◆ **TASK PROMPT**
Of all the entries below, only the lines from the one with "[rev-vdW-DF2] W2MoS2Se2Te2 (P3m1), +1.5%" up to and including the one with "[PET-OMat-S+D3(BJ) (machine-learned potential)] Ag3" are to be duplicated exactly.

(Stored records)
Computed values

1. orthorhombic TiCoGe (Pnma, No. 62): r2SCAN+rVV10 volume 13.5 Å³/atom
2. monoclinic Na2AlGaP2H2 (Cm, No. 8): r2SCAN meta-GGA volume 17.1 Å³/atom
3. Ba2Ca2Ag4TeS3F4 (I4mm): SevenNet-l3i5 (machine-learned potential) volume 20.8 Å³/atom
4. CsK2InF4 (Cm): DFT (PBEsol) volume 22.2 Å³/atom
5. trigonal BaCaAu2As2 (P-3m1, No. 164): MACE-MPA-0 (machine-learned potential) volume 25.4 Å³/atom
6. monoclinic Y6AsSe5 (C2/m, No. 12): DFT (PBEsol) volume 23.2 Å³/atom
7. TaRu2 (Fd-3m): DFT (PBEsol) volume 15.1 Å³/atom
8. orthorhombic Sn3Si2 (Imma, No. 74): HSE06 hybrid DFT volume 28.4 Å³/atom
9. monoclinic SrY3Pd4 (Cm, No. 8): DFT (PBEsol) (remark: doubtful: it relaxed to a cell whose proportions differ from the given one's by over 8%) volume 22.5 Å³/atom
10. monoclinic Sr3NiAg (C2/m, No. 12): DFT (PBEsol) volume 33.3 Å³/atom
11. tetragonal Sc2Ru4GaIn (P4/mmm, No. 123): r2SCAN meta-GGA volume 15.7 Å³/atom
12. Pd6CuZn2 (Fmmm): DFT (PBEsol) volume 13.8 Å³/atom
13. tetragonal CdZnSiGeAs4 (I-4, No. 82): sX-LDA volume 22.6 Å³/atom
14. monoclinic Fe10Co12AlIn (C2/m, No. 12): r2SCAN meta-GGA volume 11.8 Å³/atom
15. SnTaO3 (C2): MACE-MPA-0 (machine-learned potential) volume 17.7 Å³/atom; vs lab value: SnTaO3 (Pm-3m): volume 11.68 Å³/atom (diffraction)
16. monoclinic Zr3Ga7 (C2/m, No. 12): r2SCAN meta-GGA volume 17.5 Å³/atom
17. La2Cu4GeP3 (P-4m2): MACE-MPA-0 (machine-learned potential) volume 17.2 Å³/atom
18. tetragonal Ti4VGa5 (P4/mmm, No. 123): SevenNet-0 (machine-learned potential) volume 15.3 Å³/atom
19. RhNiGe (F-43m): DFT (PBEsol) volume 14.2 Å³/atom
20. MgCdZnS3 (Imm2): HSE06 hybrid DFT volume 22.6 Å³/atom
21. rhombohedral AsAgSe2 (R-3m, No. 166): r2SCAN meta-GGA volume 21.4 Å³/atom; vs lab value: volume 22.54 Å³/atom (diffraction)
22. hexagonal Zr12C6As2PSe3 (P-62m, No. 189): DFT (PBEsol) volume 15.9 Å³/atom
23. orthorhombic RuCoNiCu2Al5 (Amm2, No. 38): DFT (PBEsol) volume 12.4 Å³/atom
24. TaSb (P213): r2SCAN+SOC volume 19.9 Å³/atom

* * *

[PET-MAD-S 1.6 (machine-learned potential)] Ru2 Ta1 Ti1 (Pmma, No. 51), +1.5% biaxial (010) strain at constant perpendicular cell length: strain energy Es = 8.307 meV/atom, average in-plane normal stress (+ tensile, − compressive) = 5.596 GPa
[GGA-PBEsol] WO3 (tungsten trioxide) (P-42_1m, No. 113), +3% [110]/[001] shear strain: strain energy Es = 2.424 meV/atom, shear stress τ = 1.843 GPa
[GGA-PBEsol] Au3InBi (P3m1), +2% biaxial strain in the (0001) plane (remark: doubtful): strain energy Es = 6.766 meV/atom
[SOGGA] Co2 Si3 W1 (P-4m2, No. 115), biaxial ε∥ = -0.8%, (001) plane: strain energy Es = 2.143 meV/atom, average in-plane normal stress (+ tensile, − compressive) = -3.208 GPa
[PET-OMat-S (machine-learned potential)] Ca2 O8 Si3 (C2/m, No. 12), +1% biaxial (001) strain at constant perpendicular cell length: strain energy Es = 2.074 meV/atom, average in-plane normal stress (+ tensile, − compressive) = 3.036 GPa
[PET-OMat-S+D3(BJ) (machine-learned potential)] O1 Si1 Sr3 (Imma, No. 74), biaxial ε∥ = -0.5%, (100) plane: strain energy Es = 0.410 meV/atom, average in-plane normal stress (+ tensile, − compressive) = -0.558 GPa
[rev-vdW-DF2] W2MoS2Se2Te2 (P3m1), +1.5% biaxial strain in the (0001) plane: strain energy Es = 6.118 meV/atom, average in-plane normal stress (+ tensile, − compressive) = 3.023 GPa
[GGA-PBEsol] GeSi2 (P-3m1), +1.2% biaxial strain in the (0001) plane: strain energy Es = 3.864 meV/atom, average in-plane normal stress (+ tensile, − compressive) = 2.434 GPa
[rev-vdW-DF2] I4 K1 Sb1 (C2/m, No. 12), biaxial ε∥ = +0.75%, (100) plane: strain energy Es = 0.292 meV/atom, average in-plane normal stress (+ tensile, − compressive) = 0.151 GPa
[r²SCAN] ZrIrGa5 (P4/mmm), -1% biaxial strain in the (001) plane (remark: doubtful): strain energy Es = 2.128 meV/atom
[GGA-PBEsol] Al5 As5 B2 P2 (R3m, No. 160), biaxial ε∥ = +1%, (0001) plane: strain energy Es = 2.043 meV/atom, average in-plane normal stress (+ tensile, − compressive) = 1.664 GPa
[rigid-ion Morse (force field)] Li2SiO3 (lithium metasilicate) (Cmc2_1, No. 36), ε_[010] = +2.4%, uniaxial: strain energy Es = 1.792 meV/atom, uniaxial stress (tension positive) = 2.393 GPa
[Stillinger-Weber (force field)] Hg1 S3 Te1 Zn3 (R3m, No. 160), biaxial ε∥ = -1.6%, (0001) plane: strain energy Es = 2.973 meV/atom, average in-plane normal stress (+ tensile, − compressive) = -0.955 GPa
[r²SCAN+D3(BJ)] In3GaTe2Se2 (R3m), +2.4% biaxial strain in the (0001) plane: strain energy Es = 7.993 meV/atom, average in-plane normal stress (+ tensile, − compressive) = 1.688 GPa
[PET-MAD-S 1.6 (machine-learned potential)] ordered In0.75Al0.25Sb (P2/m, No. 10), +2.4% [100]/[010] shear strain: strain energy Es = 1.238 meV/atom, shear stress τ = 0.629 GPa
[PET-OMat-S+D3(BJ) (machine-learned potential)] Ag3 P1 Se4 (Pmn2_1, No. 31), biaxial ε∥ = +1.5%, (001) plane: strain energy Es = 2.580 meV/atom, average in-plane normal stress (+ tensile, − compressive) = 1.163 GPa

◆ **PROBLEM SOLUTION**
[rev-vdW-DF2] W2MoS2Se2Te2 (P3m1), +1.5% biaxial strain in the (0001) plane: strain energy Es = 6.118 meV/atom, average in-plane normal stress (+ tensile, − compressive) = 3.023 GPa
[GGA-PBEsol] GeSi2 (P-3m1), +1.2% biaxial strain in the (0001) plane: strain energy Es = 3.864 meV/atom, average in-plane normal stress (+ tensile, − compressive) = 2.434 GPa
[rev-vdW-DF2] I4 K1 Sb1 (C2/m, No. 12), biaxial ε∥ = +0.75%, (100) plane: strain energy Es = 0.292 meV/atom, average in-plane normal stress (+ tensile, − compressive) = 0.151 GPa
[r²SCAN] ZrIrGa5 (P4/mmm), -1% biaxial strain in the (001) plane (remark: doubtful): strain energy Es = 2.128 meV/atom
[GGA-PBEsol] Al5 As5 B2 P2 (R3m, No. 160), biaxial ε∥ = +1%, (0001) plane: strain energy Es = 2.043 meV/atom, average in-plane normal stress (+ tensile, − compressive) = 1.664 GPa
[rigid-ion Morse (force field)] Li2SiO3 (lithium metasilicate) (Cmc2_1, No. 36), ε_[010] = +2.4%, uniaxial: strain energy Es = 1.792 meV/atom, uniaxial stress (tension positive) = 2.393 GPa
[Stillinger-Weber (force field)] Hg1 S3 Te1 Zn3 (R3m, No. 160), biaxial ε∥ = -1.6%, (0001) plane: strain energy Es = 2.973 meV/atom, average in-plane normal stress (+ tensile, − compressive) = -0.955 GPa
[r²SCAN+D3(BJ)] In3GaTe2Se2 (R3m), +2.4% biaxial strain in the (0001) plane: strain energy Es = 7.993 meV/atom, average in-plane normal stress (+ tensile, − compressive) = 1.688 GPa
[PET-MAD-S 1.6 (machine-learned potential)] ordered In0.75Al0.25Sb (P2/m, No. 10), +2.4% [100]/[010] shear strain: strain energy Es = 1.238 meV/atom, shear stress τ = 0.629 GPa
[PET-OMat-S+D3(BJ) (machine-learned potential)] Ag3 P1 Se4 (Pmn2_1, No. 31), biaxial ε∥ = +1.5%, (001) plane: strain energy Es = 2.580 meV/atom, average in-plane normal stress (+ tensile, − compressive) = 1.163 GPa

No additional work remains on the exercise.